It took longer than I thought, but I came up with a promising approach for throwaway accounts. The bot can't use the same parameter set to accounts with only a few interactions as it does for normal accounts, without getting it either too loose for the new accounts or too strict for the old accounts. I had to make a special stricter setting for any account that only has a few interactions in its recent history.
1.3% of users have enough interaction data to judge for sure that people have problems with them, and they get banned just like before. 2% more users on top of that will trigger the stricter filter if they try to post, and get a polite message that they need to interact more before they can participate. 97% of users don't need to worry about any of this, just like before.

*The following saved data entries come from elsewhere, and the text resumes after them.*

Relaxed structures from a DFT study of the 30° Shockley partial in Si (Fd-3m)

They can include metastable forms and reference structures, such as a clean host or a free molecule. Learned potentials proposed many of the starting structures, and made any amorphous part.

A clean dipole's atoms and cell (Si284), relaxed in r2SCAN:
284
Lattice="20.7011 -18.7373 0.8201 19.1482 18.7373 -0.9211 0 0 7.6996" pbc="T T T"
Si 10.403 8.953 -0.424
Si 25.916 9.726 -0.387
Si 25.899 12.07 -0.362
Si 14.865 5.779 -0.276
Si 23.717 6.666 -0.295
Si 17.073 8.928 -0.262
Si 23.696 8.997 -0.306
Si 12.631 9.702 -0.321
Si 19.289 9.732 -0.257
Si 12.643 12.065 -0.305
Si 21.528 12.885 -0.254
Si 19.385 2.71 -0.171
Si 21.578 3.514 -0.19
Si 21.522 5.854 -0.245
Si 17.083 6.578 -0.248
Si 19.31 12.08 -0.23
Si 14.874 12.827 -0.237
Si 21.575 15.228 -0.186
Si 17.137 15.971 -0.135
Si 24.355 -2.635 0.104
Si 28.904 -3.292 0.236
Si 11.075 -2.824 0.234
Si 28.886 -5.699 0.307
Si 8.934 -5.877 0.41
Si 8.885 -3.531 0.416
Si 31.173 -2.693 0.568
Si 35.614 -3.561 0.651
Si 4.653 -2.718 0.676
Si 4.808 -0.371 0.896
Si 31.328 -0.371 0.851
Si 37.946 -0.408 0.856
Si 2.571 0.411 0.934
Si 35.734 0.375 0.878
Si 35.786 2.726 1.096
Si 9.093 0.447 1.237
Si 4.795 3.553 1.227
Si 31.283 3.322 1.277
Si 31.355 5.719 1.315
Si 9.248 2.757 1.421
Si 7.073 6.624 1.423
Si 27.054 6.599 1.532
Si 27.025 8.953 1.525
Si 29.064 2.361 1.563
Si 11.524 3.353 1.639
Si 11.518 5.743 1.582
Si 24.827 5.916 1.624
Si 13.737 6.539 1.641
Si 13.736 8.905 1.62
Si 22.596 9.761 1.632
Si 24.82 12.86 1.595
Si 16.036 2.658 1.737
Si 22.705 2.759 1.739
Si 18.25 3.464 1.748
Si 24.864 3.593 1.681
Si 18.196 5.808 1.689
Si 20.405 6.614 1.681
Si 20.389 8.957 1.668
Si 15.959 9.694 1.663
Si 15.981 12.049 1.687
Si 22.605 12.097 1.663
Si 18.203 12.848 1.704
Si 27.666 0.118 1.805
Si 22.982 0.434 1.848
Si 18.248 15.197 1.773
Si 20.471 16.002 1.76
Si 14.02 -0.509 1.857
Si 20.777 -0.377 1.866
Si 16.232 0.326 1.852
Si 23.278 -15.971 1.974
Si 18.856 -15.209 1.987
Si 18.786 -3.517 2.001
Si 14.384 -2.815 1.977
Si 20.987 -2.71 1.992
Si 18.888 -12.864 2.058
Si 25.535 -12.834 2.104
Si 14.424 -12.179 2.138
Si 21.106 -12.055 2.057
Si 21.125 -9.7 2.08
Si 16.661 -9.025 2.107
Si 23.346 -8.883 2.104
Si 16.647 -6.681 2.094
Si 23.35 -6.516 2.08
Si 18.849 -5.862 2.058
Si 25.582 -5.677 2.125
Si 25.584 -3.279 2.055
Si 27.842 -2.35 2.099
Si 14.442 -9.817 2.163
Si 27.775 -9.731 2.217
Si 12.23 -5.874 2.202
Si 12.197 -3.526 2.171
Si 10.065 -8.988 2.314
Si 29.994 -8.95 2.299
Si 10.038 -6.633 2.33
Si 29.991 -6.557 2.262
Si 32.238 -5.867 2.432
Si 7.874 -2.748 2.413
Si 32.269 -3.514 2.498
Si 5.689 -3.539 2.591
Si 34.512 -2.774 2.581
Si 34.623 -0.428 2.774
Si 32.41 0.37 2.814
Si 39.084 0.39 2.79
Si 1.465 -0.381 2.862
Si 5.816 0.392 2.906
Si 7.969 -0.49 2.965
Si 34.68 3.505 3.048
Si 5.901 2.738 3.141
Si 32.475 2.687 3.156
Si 30.328 6.594 3.264
Si 8.158 3.367 3.415
Si 8.175 5.77 3.378
Si 28.155 5.795 3.441
Si 10.393 8.953 3.431
Si 28.176 3.437 3.494
Si 10.393 6.562 3.474
Si 23.725 9.028 3.545
Si 12.625 9.703 3.531
Si 25.952 9.779 3.468
Si 12.641 12.066 3.547
Si 25.972 12.145 3.492
Si 12.539 2.359 3.61
Si 25.951 2.84 3.607
Si 14.801 3.292 3.639
Si 14.812 5.687 3.579
Si 21.539 5.87 3.604
Si 17.042 6.526 3.606
Si 23.735 6.689 3.556
Si 17.049 8.891 3.591
Si 19.268 9.708 3.596
Si 19.291 12.061 3.624
Si 14.874 12.829 3.612
Si 21.505 12.87 3.601
Si 26.33 0.55 3.724
Si 19.405 2.719 3.676
Si 21.595 3.526 3.659
Si 21.541 15.214 3.675
Si 17.143 15.972 3.711
Si 17.418 -0.421 3.783
Si 24.143 -0.317 3.789
Si 12.706 -0.123 3.792
Si 19.623 0.384 3.774
Si 19.959 -15.988 3.895
Si 22.177 -15.188 3.91
Si 22.144 -3.455 3.929
Si 17.646 -2.753 3.91
Si 15.559 -12.895 4.047
Si 22.211 -12.836 3.977
Si 17.777 -12.107 3.996
Si 24.43 -12.036 4.021
Si 17.787 -9.768 4.022
Si 24.447 -9.676 4.037
Si 19.998 -8.953 4.005
Si 19.982 -6.609 3.986
Si 15.535 -5.894 4.012
Si 22.195 -5.797 3.995
Si 15.458 -3.553 3.95
Si 24.36 -2.638 3.956
Si 13.363 -9.02 4.105
Si 26.668 -8.884 4.108
Si 13.337 -6.677 4.1
Si 26.673 -6.508 4.071
Si 28.903 -3.291 4.085
Si 11.316 -2.408 4.06
Si 11.163 -9.795 4.211
Si 28.887 -5.698 4.154
Si 9.034 -5.763 4.292
Si 9.104 -3.36 4.283
Si 31.172 -2.694 4.418
Si 35.617 -3.559 4.5
Si 4.605 -2.725 4.544
Si 31.324 -0.372 4.704
Si 37.954 -0.406 4.693
Si 35.739 0.375 4.717
Si 4.76 -0.379 4.83
Si 2.543 0.412 4.842
Si 35.786 2.725 4.943
Si 31.282 3.327 5.128
Si 4.805 3.556 5.063
Si 31.353 5.726 5.167
Si 7.06 6.672 5.238
Si 9.149 2.366 5.418
Si 29.065 2.364 5.414
Si 11.466 5.664 5.41
Si 27.052 6.592 5.38
Si 27.024 8.942 5.372
Si 24.871 12.933 5.432
Si 11.423 3.231 5.49
Si 24.862 3.589 5.532
Si 18.209 5.818 5.533
Si 24.825 5.91 5.475
Si 13.699 6.493 5.484
Si 20.418 6.628 5.526
Si 13.715 8.873 5.463
Si 20.407 8.976 5.514
Si 15.941 9.674 5.511
Si 22.617 9.793 5.477
Si 15.968 12.034 5.536
Si 22.643 12.143 5.503
Si 16.052 2.665 5.57
Si 22.701 2.757 5.592
Si 18.262 3.474 5.584
Si 18.189 12.836 5.556
Si 18.233 15.186 5.628
Si 20.45 15.993 5.62
Si 14.081 -0.508 5.701
Si 20.769 -0.378 5.719
Si 27.668 0.119 5.655
Si 16.268 0.335 5.69
Si 22.976 0.432 5.699
Si 23.281 -15.966 5.828
Si 18.855 -15.21 5.837
Si 18.786 -3.518 5.839
Si 20.986 -2.71 5.835
Si 18.889 -12.865 5.909
Si 25.533 -12.829 5.949
Si 21.108 -12.056 5.906
Si 21.126 -9.701 5.93
Si 16.66 -9.024 5.95
Si 16.644 -6.679 5.93
Si 23.351 -6.517 5.932
Si 18.847 -5.862 5.905
Si 25.585 -3.283 5.909
Si 14.383 -2.816 5.911
Si 27.842 -2.352 5.95
Si 14.423 -12.178 5.994
Si 14.441 -9.815 6.021
Si 27.771 -9.699 6.047
Si 23.348 -8.884 5.956
Si 12.235 -5.879 6.023
Si 25.585 -5.683 5.98
Si 12.183 -3.528 5.963
Si 29.993 -6.548 6.113
Si 10.071 -9.013 6.16
Si 29.996 -8.937 6.15
Si 10.05 -6.67 6.178
Si 7.99 -2.49 6.197
Si 32.241 -5.861 6.283
Si 32.272 -3.51 6.347
Si 5.788 -3.429 6.408
Si 34.516 -2.771 6.43
Si 8.477 -0.025 6.381
Si 34.635 -0.426 6.622
Si 39.045 0.394 6.647
Si 1.403 -0.387 6.723
Si 6.032 0.435 6.734
Si 32.418 0.368 6.661
Si 34.681 3.501 6.897
Si 32.476 2.685 7.004
Si 5.897 2.781 7
Si 30.33 6.601 7.119
Si 8.126 3.536 7.18
Si 8.164 5.881 7.18
Si 28.179 3.441 7.345
Si 28.156 5.802 7.293
Si 10.41 6.563 7.314
Si 12.693 2.634 7.433
Si 25.954 2.844 7.457
Si 14.915 3.43 7.48
Si 17.402 -0.429 7.644
Si 24.144 -0.314 7.636
Si 12.902 0.308 7.571
Si 19.609 0.378 7.632
Si 26.331 0.552 7.573
Si 19.959 -15.986 7.746
Si 10.719 -0.543 7.693
Si 22.178 -15.182 7.759
Si 22.211 -12.833 7.829
Si 17.776 -12.103 7.845
Si 19.979 -6.608 7.835
Si 22.193 -5.796 7.844
Si 15.516 -3.598 7.798
Si 22.136 -3.454 7.779
Si 17.675 -2.755 7.76
Si 15.561 -12.901 7.895
Si 24.433 -12.041 7.873
Si 17.784 -9.761 7.871
Si 24.449 -9.681 7.888
Si 19.997 -8.953 7.854
Si 26.677 -6.521 7.927
Si 15.55 -5.923 7.866
Si 13.358 -8.994 7.957
Si 26.675 -8.904 7.968
Si 13.332 -6.642 7.952
Si 11.166 -9.786 8.071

I think that approach will work. It's not done yet but I have the parameters in place for it. I think the bot is doing a good job. I was expecting it to get it wrong a few times, and I have found a couple of users it made mistakes on, but it's doing better than I thought it would.
Alright, why cant I just make my own instance? And then I can have a new account for every post, every comment, every vote, every everything, individually, completely random. How do you fix that?
Are you going to be hyper strict on people's first comments? So say someone's first comment on lemmy ever is voted negative. Are they just instantly banned? Not a very welcoming interaction.
That's exactly the solution, yes. If you've never posted before, and you make a comment that gets a few downvotes, your comment is removed, and you get a polite note saying that you don't have enough interactions to be able to post yet. A lot of subreddits do exactly the same thing, for exactly the same reason.
I still don't have that part of the system worked out, because it's only come up a couple of times. It hasn't even happened enough to give a good test run to the code. I've been tweaking the code every time it comes up, because it's not quite right yet, but it's been happening so rarely that it's not even really an issue. It would have been easier to moderate the throwaway comments by hand, to be honest.